### TO DO
Copy every line of the material precisely.

[[ DATASET EXTRACT open ]]

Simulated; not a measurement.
{"formula": "SrAg10Al2", "space_group": "Fmmm", "property": "orbital make-up of the electronic states", "method": {"name": "r²SCAN, with Löwdin's projections of the states", "program": "our DFT code", "known_error": "In our tests on 61 crystals, our DFT code and VASP agreed within 0.05 eV on a centre and 1 point on a share nine times in ten, but another choice of orbitals often changes a share by 10 to 60% of itself, and typically moves a centre by 0.1 eV, or by 0.3 for an early metal's d and 0.7 for a metal's p."}, "notes": ["Our DFT code projects the states on free atoms' orbitals, made orthogonal by Löwdin's method, and our own script averages over energy, so counts and shares are approximate.", "A shell's centre is the mean energy of the middle 80% of its filled states, over all its element's atoms, and its marks are the means around their 10% and 90% points. Its count includes its share of the bonds, so a formally empty shell has one too.", "Energies are from the Fermi level, and states are counted down to −12 eV, or −17 for Al 3p. A shell may have gaps between its marks, so its centre is a mean and needn't be a level. Weight in a distant band can pull a mark far out, and the centre too.", "Densities of states are of both spins, and are converged to about 5%, except beside narrow peaks and in dips. Those at the Fermi level are averaged over about 0.1 eV, so beside a steep edge they take in its tail.", "The empty d shell of Sr is projected on for the shares, and not for the counts.", "The d shell of Sr is wide enough to take in part of the neighbours' states, so its weight at the Fermi level can be too high."], "caution": "Some of these results are doubtful; see the notes after them.", "values": {"filled_shells": {"Ag 4d": {"electrons_per_atom": 9.8, "centre_eV": -5.07, "lower_mark_eV": -6.3, "upper_mark_eV": -3.8}, "Al 3p": {"electrons_per_atom": 2.7, "centre_eV": -3.54, "lower_mark_eV": -7.1, "upper_mark_eV": -0.6}}, "states_at_the_fermi_level_per_eV_per_atom": 0.27, "mean_states_per_eV_per_atom_in_ranges_from_the_fermi_level": {"−1.5 to 0 eV": 0.27, "−0.3 to 0 eV": 0.27, "0 to 0.3 eV": 0.31, "0 to 1.5 eV": 0.34}, "shares_at_the_fermi_level_percent": {"Al 3p": 22, "Ag 4d": 11, "Sr 4d": 11, "the rest": 56}, "states_at_the_fermi_level_per_eV_per_atom_of_its_element": {"Sr 4d": 0.38, "Ag 4d": 0.04, "Al 3p": 0.39}}, "structure": {"cell": {"a": 5.415, "b": 13.112, "c": 13.767}, "sites": [["Sr", "4a", 0, 0, 0], ["Ag", "8e", 0.25, 0.25, 0], ["Ag", "16m", 0, 0.1098, 0.3838], ["Ag", "16m", 0, 0.1725, 0.1771], ["Al", "8d", 0.25, 0, 0.25]], "relaxed_in": "r²SCAN", "starting_structure": "a calculated one from the Alexandria database"}, "ground_state": {"method": "r²SCAN", "program": "our DFT code", "energy_above_hull_meV_per_atom": 17, "magnetic_order": "none"}, "notes_on_the_results": {"notes": ["Within 1.5 eV of the Fermi level the density of states, per eV and atom and averaged over about 0.1 eV, is highest (0.37) at +0.35 eV. Within 1.5 eV of the Fermi level it is lowest (0.25) at −1.30 eV.", "The rest of the states lies in shells that aren't named, such as most elements' outer s, or in no orbital, as between the atoms. At the Fermi level it is so large that the named shells are a poor description. Most metals' empty p shells aren't projected on, so their neighbours' counts and shares take in part of that weight."]}, "run_times": {"this_property": ["Our DFT code, r²SCAN single point with density of states, 2 runs (13 atoms, 8×8×8 k-mesh, 14×14×14 k-mesh for the density of states): 79 s each on 16 vCPUs (AMD EPYC).", "Of these, the runs added for the analysis of the shells (methods run: r²SCAN) used 21 vCPU-minutes.", "Of these, the runs added for the analysis of the Fermi level (methods run: r²SCAN) used 21 vCPU-minutes.", "A calculation may also rest on runs that weren't added for it."]}}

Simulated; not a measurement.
{"formula": "AgZn4Ga", "space_group": "C2/m", "property": "Bader charges", "method": {"name": "r²SCAN, with Bader's analysis of the density", "program": "our DFT code", "known_error": "In our tests on over 100 crystals, our DFT code's and VASP's mean charges of an element differed by 0.01 e in the median, and by about 0.3 e at most, in perchlorates, where our DFT code's match a calculation with all the electrons."}, "notes": ["A Bader charge is not an oxidation state: in a salt it's usually smaller, and in an alloy it also counts how the atoms share the space.", "Our own script averages the atoms' charges, and gives any maximum of the density on a bond between two like atoms of a non-metal or metalloid to those atoms.", "Electrons between the atoms, as in an electride, count as an atom's unless the density has a maximum there."], "values": {"mean_charges_e": {"Ag": -0.37, "Zn": 0.11, "Ga": -0.06}, "mean_basin_volumes_Å3": {"Ag": 18.6, "Zn": 14.6, "Ga": 16.7}}, "structure": {"cell": {"a": 5.383, "b": 7.962, "c": 4.577, "beta": 107.51}, "sites": [["Ag", "2a", 0, 0, 0], ["Zn", "4g", 0, 0.3349, 0], ["Zn", "4h", 0, 0.1696, 0.5], ["Ga", "2d", 0, 0.5, 0.5]], "relaxed_in": "r²SCAN", "starting_structure": "a calculated one from the Alexandria database"}, "ground_state": {"method": "r²SCAN", "program": "our DFT code", "energy_above_hull_meV_per_atom": 72, "magnetic_order": "none"}, "run_times": {"this_property": ["Our DFT code, r²SCAN single point with Bader charges (6 atoms, 972 k-points): 38 s on 4 vCPUs (AMD EPYC)."]}}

[[ DATASET EXTRACT closed ]]

### RESULT
Simulated; not a measurement.
{"formula": "SrAg10Al2", "space_group": "Fmmm", "property": "orbital make-up of the electronic states", "method": {"name": "r²SCAN, with Löwdin's projections of the states", "program": "our DFT code", "known_error": "In our tests on 61 crystals, our DFT code and VASP agreed within 0.05 eV on a centre and 1 point on a share nine times in ten, but another choice of orbitals often changes a share by 10 to 60% of itself, and typically moves a centre by 0.1 eV, or by 0.3 for an early metal's d and 0.7 for a metal's p."}, "notes": ["Our DFT code projects the states on free atoms' orbitals, made orthogonal by Löwdin's method, and our own script averages over energy, so counts and shares are approximate.", "A shell's centre is the mean energy of the middle 80% of its filled states, over all its element's atoms, and its marks are the means around their 10% and 90% points. Its count includes its share of the bonds, so a formally empty shell has one too.", "Energies are from the Fermi level, and states are counted down to −12 eV, or −17 for Al 3p. A shell may have gaps between its marks, so its centre is a mean and needn't be a level. Weight in a distant band can pull a mark far out, and the centre too.", "Densities of states are of both spins, and are converged to about 5%, except beside narrow peaks and in dips. Those at the Fermi level are averaged over about 0.1 eV, so beside a steep edge they take in its tail.", "The empty d shell of Sr is projected on for the shares, and not for the counts.", "The d shell of Sr is wide enough to take in part of the neighbours' states, so its weight at the Fermi level can be too high."], "caution": "Some of these results are doubtful; see the notes after them.", "values": {"filled_shells": {"Ag 4d": {"electrons_per_atom": 9.8, "centre_eV": -5.07, "lower_mark_eV": -6.3, "upper_mark_eV": -3.8}, "Al 3p": {"electrons_per_atom": 2.7, "centre_eV": -3.54, "lower_mark_eV": -7.1, "upper_mark_eV": -0.6}}, "states_at_the_fermi_level_per_eV_per_atom": 0.27, "mean_states_per_eV_per_atom_in_ranges_from_the_fermi_level": {"−1.5 to 0 eV": 0.27, "−0.3 to 0 eV": 0.27, "0 to 0.3 eV": 0.31, "0 to 1.5 eV": 0.34}, "shares_at_the_fermi_level_percent": {"Al 3p": 22, "Ag 4d": 11, "Sr 4d": 11, "the rest": 56}, "states_at_the_fermi_level_per_eV_per_atom_of_its_element": {"Sr 4d": 0.38, "Ag 4d": 0.04, "Al 3p": 0.39}}, "structure": {"cell": {"a": 5.415, "b": 13.112, "c": 13.767}, "sites": [["Sr", "4a", 0, 0, 0], ["Ag", "8e", 0.25, 0.25, 0], ["Ag", "16m", 0, 0.1098, 0.3838], ["Ag", "16m", 0, 0.1725, 0.1771], ["Al", "8d", 0.25, 0, 0.25]], "relaxed_in": "r²SCAN", "starting_structure": "a calculated one from the Alexandria database"}, "ground_state": {"method": "r²SCAN", "program": "our DFT code", "energy_above_hull_meV_per_atom": 17, "magnetic_order": "none"}, "notes_on_the_results": {"notes": ["Within 1.5 eV of the Fermi level the density of states, per eV and atom and averaged over about 0.1 eV, is highest (0.37) at +0.35 eV. Within 1.5 eV of the Fermi level it is lowest (0.25) at −1.30 eV.", "The rest of the states lies in shells that aren't named, such as most elements' outer s, or in no orbital, as between the atoms. At the Fermi level it is so large that the named shells are a poor description. Most metals' empty p shells aren't projected on, so their neighbours' counts and shares take in part of that weight."]}, "run_times": {"this_property": ["Our DFT code, r²SCAN single point with density of states, 2 runs (13 atoms, 8×8×8 k-mesh, 14×14×14 k-mesh for the density of states): 79 s each on 16 vCPUs (AMD EPYC).", "Of these, the runs added for the analysis of the shells (methods run: r²SCAN) used 21 vCPU-minutes.", "Of these, the runs added for the analysis of the Fermi level (methods run: r²SCAN) used 21 vCPU-minutes.", "A calculation may also rest on runs that weren't added for it."]}}

Simulated; not a measurement.
{"formula": "AgZn4Ga", "space_group": "C2/m", "property": "Bader charges", "method": {"name": "r²SCAN, with Bader's analysis of the density", "program": "our DFT code", "known_error": "In our tests on over 100 crystals, our DFT code's and VASP's mean charges of an element differed by 0.01 e in the median, and by about 0.3 e at most, in perchlorates, where our DFT code's match a calculation with all the electrons."}, "notes": ["A Bader charge is not an oxidation state: in a salt it's usually smaller, and in an alloy it also counts how the atoms share the space.", "Our own script averages the atoms' charges, and gives any maximum of the density on a bond between two like atoms of a non-metal or metalloid to those atoms.", "Electrons between the atoms, as in an electride, count as an atom's unless the density has a maximum there."], "values": {"mean_charges_e": {"Ag": -0.37, "Zn": 0.11, "Ga": -0.06}, "mean_basin_volumes_Å3": {"Ag": 18.6, "Zn": 14.6, "Ga": 16.7}}, "structure": {"cell": {"a": 5.383, "b": 7.962, "c": 4.577, "beta": 107.51}, "sites": [["Ag", "2a", 0, 0, 0], ["Zn", "4g", 0, 0.3349, 0], ["Zn", "4h", 0, 0.1696, 0.5], ["Ga", "2d", 0, 0.5, 0.5]], "relaxed_in": "r²SCAN", "starting_structure": "a calculated one from the Alexandria database"}, "ground_state": {"method": "r²SCAN", "program": "our DFT code", "energy_above_hull_meV_per_atom": 72, "magnetic_order": "none"}, "run_times": {"this_property": ["Our DFT code, r²SCAN single point with Bader charges (6 atoms, 972 k-points): 38 s on 4 vCPUs (AMD EPYC)."]}}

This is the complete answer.